Fundraising For Fornicators, Feminists, Hags, and Sluts (and Their Allies)

Happy Women’s History Month!  But this is no time for revelry:

Women who fight back encounter recriminations seemingly intended to shame them into silence. Popular messages include:
  1. As long as they are acting on deeply held religious and moral beliefs, people should have the right to limit your health care choices: Where is your respect for faith-based intolerance?
  2.  It’s unseemly to use the fight over birth control as an excuse to raise money for reproductive rights work.
  3. “Those” women are slutty (or worse, ugly; or worst of all, old).
If all of this made you want to throw up, read on. There are ways to address this. A purely hypothetical example: You issue an online call for women all over the U.S. to round up friends, neighbors, etc. to raise money for Planned Parenthood, et al. You create a web site whose home page contains something like this:

“ Join the Mutual Association of Defiant Biddies, Ice Queens, Tarts, Cows, and Hags, Easy Women, & Sluts (MAD BITCHES)… a fundraising association to benefit organizations for women activists who will not be shamed into silence or inaction
Not able to fundraise? Become an honorary member! Donate Now! [Clicking on “Donate Now!” takes you to the site’s donation page.]

Our goal is to raise $100,000, and to distribute the money among organizations that promote reproductive freedom and/or work to eliminate violence against women. If folks form 100 MAD BITCHES chapters, and if each chapter can raise $1000, that’s $100,000 to train activists in 25 cities to run woman-friendly political campaigns, or to fund over 2000 hours of counseling services for battered women.

Click here for examples of fast and easy ways for each chapter to raise $1000.”

Clicking takes you to the site’s page of fundraising examples, such as:

“National Tart Appreciation Day: On the designated day, BITCHES across the U.S. sell single-serving tarts - on Capitol Hill, at state capitols, and at other strategic sites. Above each cart is a big ‘Tart Sale!’ banner on which is drawn a cartoon of a man who resembles Rush Limbaugh saying, ‘Only tarts support access to birth control!’ Women of all ages, and from all walks of life sell tarts, wearing typical tart costume fare: fish nets, high heels, bright red lip stick, big hair, boas, over-the-top dresses of fabric resembling leopard skin or leather, and to-the-elbow gloves (red or black). On Capitol Hill and at state capitols, members of Congress and state legislatures take turns tarting up and helping with sales at the nearest tart cart. Chapter members go to legislators’ offices and sell their goods door-to-door.

Because MAD BITCHES pull off simultaneous tart sales across the country and involve tarted-up  lawmakers in selling tarts, they attract media coverage, which helps to both drive business to the tart carts and generate post-event donations.
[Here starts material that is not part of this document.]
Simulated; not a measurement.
{"formula": "ZnGa2Se3S", "space_group": "P1", "property": "band gap under pressure", "method": {"name": "r²SCAN, from cells of slightly less and more volume with the shape and atoms relaxed, at 0 K", "program": "dft", "known_error": "In our tests of r²SCAN on nine mostly stiff crystals without moments, the gap's dE/d ln V was on average 1.0 eV from the measured one and its dE/dP 7 meV per GPa, though a soft crystal's error per GPa can be many times that."}, "notes": ["The remaining notes are on the crystal's structure and ground state.", "The gap in r²SCAN is typically 20 to 30% too narrow, by our tests."], "structure": {"cell": {"a": 5.497, "b": 5.516, "c": 6.636, "alpha": 114.56, "beta": 113.7, "gamma": 90.62}, "sites": [["Zn", "1a", 0, 0, 0], ["Ga", "1a", 0.5117, 0.5116, 0.0023], ["Ga", "1a", 0.7547, 0.2665, 0.51], ["Se", "1a", 0.1374, 0.1189, 0.7362], ["Se", "1a", 0.3802, 0.8766, 0.2702], ["Se", "1a", 0.8995, 0.4077, 0.2699], ["S", "1a", 0.6274, 0.6269, 0.7513]], "relaxed_in": "r²SCAN", "starting_structure": "a calculated one from the Open Quantum Materials Database"}, "values": {"gap_slope_with_pressure_meV_per_GPa": 76.6, "gap_slope_with_log_volume_eV": -3.52, "least_direct_gap_slope_with_log_volume_eV": -3.52, "hydrostatic_bulk_modulus_GPa": 45.9}, "ground_state": {"method": "r²SCAN", "program": "dft", "energy_above_hull_meV_per_atom": 4, "band_gap_eV": 2.2, "magnetic_order": "none"}, "notes_on_the_results": {"notes": ["With 2% less and more volume (steps of 0.02 in ln V), and the shape and atoms relaxed, the pressure changes by +0.96 and −0.88 GPa, which is a bulk modulus of 45.9 GPa. Each 1% of volume changes a by 0.36%, b by 0.36% and c by 0.30%, and the angles too.", "The r²SCAN gap changes by +68 meV when squeezed and by −73 meV when stretched, so dE/d ln V is −3.52 eV and dE/dP is 76.6 meV per GPa.", "The gap stays direct, so the least direct gap has nearly the same slope."]}, "run_times": {"this_property": ["r²SCAN relaxation in a fixed cell, 9 runs (7 atoms, 294 k-points): from 14 s (1 step) to 47 s (4 steps) on 16 vCPUs (AMD EPYC), summing to 5.0 min.", "r²SCAN single point with band energies, 3 runs (7 atoms, bands at 124 k-points): from 26 s (64 k-points) to 27 s (72 k-points) on 4 vCPUs (AMD EPYC), summing to 79 s.", "Together these used 86 vCPU-minutes."]}}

Bottom Line: If 10 volunteers per chapter each agree to contribute 3 dozen tarts, and all the tarts are sold at $3 each, the bake sale yields $1080, not including post-sale donations.
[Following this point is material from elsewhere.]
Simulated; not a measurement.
{"formula": "CaIn2ZrO6", "space_group": "R3", "property": "electronic permittivity and Born charges", "method": {"name": "HSE06 perturbation theory, with the ions held, on the structure from r²SCAN", "program": "dft", "known_error": "In our tests of HSE06 on 19 crystals without moments, the electronic permittivity was typically 2% from the measured one, and at worst 35% too low."}, "notes": ["The indices and the reflectance, at normal incidence, hold well below the gap and above the vibrations, and the polarisability is by Clausius and Mossotti's relation. A single permittivity is a mean over directions, and the single index and the reflectance follow from the mean electronic permittivity. The principal indices are listed lowest first, and the birefringence is their spread.", "Tensors have x along a and y in the plane of a and b, and a Born tensor is that of the atom at its site's listed position, with a row for each direction of the field. An element's sites are numbered in the structure's order.", "The structure's stability wasn't tested in HSE06.", "The remaining notes are on the crystal's structure and ground state.", "The gap in r²SCAN is typically 20 to 30% too narrow, by our tests."], "structure": {"cell": {"a": 5.564, "c": 14.743}, "sites": [["Ca", "3a", 0, 0, 0], ["In", "3a", 0, 0, 0.2178], ["In", "3a", 0, 0, 0.7195], ["Zr", "3a", 0, 0, 0.5087], ["O", "9b", 0.0051, 0.3155, 0.1171], ["O", "9b", 0.0658, 0.6928, 0.2772]], "relaxed_in": "r²SCAN", "starting_structure": "a calculated one from the Alexandria database"}, "values": {"electronic_permittivity": 3.91, "refractive_index": 1.98, "principal_refractive_indices": [1.941, 1.996, 1.996], "birefringence": 0.056, "reflectance_below_the_gap": 0.108, "electronic_polarisability_Å3_per_formula_unit": 15.5, "electronic_permittivity_tensor": [[3.99, 0, 0], [0, 3.99, 0], [0, 0, 3.77]], "born_charges_e": [{"site": "Ca", "mean": 2.48, "tensor": [[2.53, 0.09, 0], [-0.09, 2.53, 0], [0, 0, 2.39]]}, {"site": "In1", "mean": 3.33, "tensor": [[3.58, -0.2, 0], [0.2, 3.58, 0], [0, 0, 2.83]]}, {"site": "In2", "mean": 3.47, "tensor": [[3.27, -0.01, 0], [0.01, 3.27, 0], [0, 0, 3.85]]}, {"site": "Zr", "mean": 4.94, "tensor": [[5.14, 0.27, 0], [-0.27, 5.14, 0], [0, 0, 4.53]]}, {"site": "O1", "mean": -2.41, "tensor": [[-2.29, -0.41, -0.6], [-0.33, -2.79, -0.39], [-0.72, -0.47, -2.16]]}, {"site": "O2", "mean": -2.32, "tensor": [[-2.68, 0.18, 0.26], [0.2, -1.92, 0.28], [0.17, 0.35, -2.38]]}]}, "ground_state": {"method": "r²SCAN", "program": "dft", "energy_above_hull_meV_per_atom": 62, "magnetic_order": "none"}, "run_times": {"this_property": ["HSE06 single point (10 atoms, 25 k-points): 17 s on 16 vCPUs (Intel Xeon).", "HSE06 DFPT permittivity and Born charges with their ground state (10 atoms, 25 k-points, further k-points of its own for the field's response): 33 s on 16 vCPUs (Intel Xeon).", "Together these used 13 vCPU-minutes."]}}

Re-Purposed & Re-Used Raffle – To round up raffle prizes quickly and easily, BITCHES collect unwanted and unopened birthday, wedding, graduation, holiday, and other gifts that are taking up space in their closets. They ask friends, neighbors, etc. to do the same, reminding them of the satisfaction they’ll feel in knowing that the never-worn sweater vest from their anti-choice relatives is helping to subsidize pro-choice organizations. And they mention that no gift is too insignificant to donate. (For instance, you round up the Hickory Farm sausages, the Starbucks coffee mugs, and the gourmet honeys; then you wrap it all up with a big piece of cellophane, top with a bow, stick it in a basket, and voila – a “Breakfast in a Basket.” If your collection of donated gifts happens to include a sweater vest, throw that in the basket too, and one lucky winner can pretend to be Rick Santorum breakfasting at a campaign stop.)

Bottom Line: If average ticket cost is $2.50, each volunteer sells 50 tickets, and there are 10 volunteers in your chapter, you  raise $1250.

Misogyny Meter: BITCHES ask people to pledge a dollar for each time - say, within the first week of April – that a presidential candidate expresses opposition to federally funding reproductive health care or VAWA.  Each chapter appoints a Website Bitch to create a web page where people can go to pledge money, find out which candidates have said what, how much money they owe to-date, and how much the chapter has raised so far.

Bottom Line: Reserve this fundraiser for when a vote on VAWA is imminent, Rick Santorum delivers a speech, or for the occurrence of some other event likely to provoke over-the-top candidate commentary on women’s rights.

To sum up: No need to throw up. No time for revelry. Celebrate Women’s History Month next year. Let’s make some money. Then let’s make some history.